This is the sixth in a series of articles on the African Continental Free Trade Area (AfCFTA) agreement. The aim of the series is to unpack the agreement’s various protocols and related matters and highlight:

  • key opportunities and potential inhibitors for businesses to consider in undertaking a regional growth strategy;
  • the roles of legal advisors in navigating the AfCFTA institutions and member states in supporting a regional trade or investment strategy; and
  • avenues for the private sector to influence the trajectory of the implementation of the AfCFTA instruments.

One of the protocols established under the African Continental Free Trade Area (AfCFTA) agreement is the Protocol on Rules and Procedures on the Settlement of Disputes (Disputes Protocol). It is modelled along the lines of the World Trade Organization’s Dispute Settlement Understanding (DSU) and sets out the framework within which State Parties to the AfCFTA agreement may seek to resolve disputes arising under the agreement.

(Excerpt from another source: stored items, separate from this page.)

DFT (PBEsol) gives the neutral V_{Cu} defect in GaCuZr [Imm2, #44] (24-atom simulation cell) a density of states within about 0.4 eV of the Fermi level of 0.683 states/eV per atom.
DFT (PBEsol) gives a (10-11) slab of Zr3O2 (around 12 Å in thickness) a lattice constant a of 5.542 Å, a lattice constant b of 11.01 Å, a mean distance to the nearest neighbour of 2.184 Å and a height between the outermost atoms of 10.35 Å.
As measured, Sn6Mn6Mg (P6/mmm) has an ordered moment of 2.29 μB (single crystal, for Mn, 5 K, single-crystal neutron diffraction). TM gives Sn6Mn6Mg [P6/mmm, #191] a density of states within about 0.4 eV of the Fermi level of 0.522 states/eV per atom, a spin polarisation near the Fermi level of -36.29 % and a largest spin moment on one atom of 2.375 μB.
DFT (PBEsol) predicts that Au4Pd4Cr [I4/mmm, #139] (remark: not the ground state) has an elastic constant C13 of 163.9 GPa, an elastic constant C33 of 227.0 GPa, an elastic constant C44 of 77.55 GPa, a largest spin moment on one atom of 3.172 μB, a Poisson's ratio (Hill average) of 0.365 and a longitudinal speed of sound in a polycrystal of 4.118 km/s.
r2SCAN meta-GGA predicts that the Mg_{Ag} defect in Cu2AgCo2 [R-3m, #166] (1 in every 7 substituted) has a lattice constant a of 2.596 Å, a lattice constant c of 31.90 Å, a mean distance from the doped site to its 12 nearest neighbours of 2.672 Å and a change in volume per atom of -0.404 %.
HSE06 hybrid DFT predicts that a (110) slab of AlCsSe2 [Ama2, #40] (13.8 Å thick) has an electron affinity of 2.30 eV.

Salient aspects of the Disputes Protocol are outlined below.

Dispute resolution organs

  • Dispute Settlement Mechanism: Article 20 of the AfCFTA agreement establishes a Dispute Settlement Mechanism (DSM) to determine disputes arising between State Parties. It further provides that the DSM shall be administered in accordance with the Disputes Protocol. The DSM was operationalised during the inaugural meeting of the Dispute Settlement Body (DSB) in April 2021 and is only accessible to State Parties.
  • Dispute Settlement Body: A Dispute Settlement Body (DSB) is established under the provisions of the Disputes Protocol. The DSB is composed of representatives of State Parties and has the authority to establish a Dispute Settlement Panel (Panel) and an Appellate Body. In addition, the DSB is mandated to adopt Panel and Appellate Body reports, observe the implementation of rulings and recommendations of the Panels and Appellate Body, and to authorise the suspension of concessions and other rights/obligations under the AfCFTA agreement.
  • Panel: The Panel will consider the dispute and make findings. These findings assist the DSB in making recommendations and rulings. The Panel shall thereafter prepare an interim report for comments from the affected State Parties before it prepares a single report reflecting the views of the majority of the panellists. The Panel will forward a final report to the DSB, the parties and any interested Third-Party State Party. On receipt of the Panel report, the DSB will consider it for adoption unless a party has notified the DSB of an intention to appeal.
  • Appellate Body: A standing Appellate Body is established to hear appeals from Panel cases. The Appellate Body will be composed of seven people, three of whom shall serve on any one case. The Appellate Body may uphold, modify or reverse the legal findings and conclusions of the Panel.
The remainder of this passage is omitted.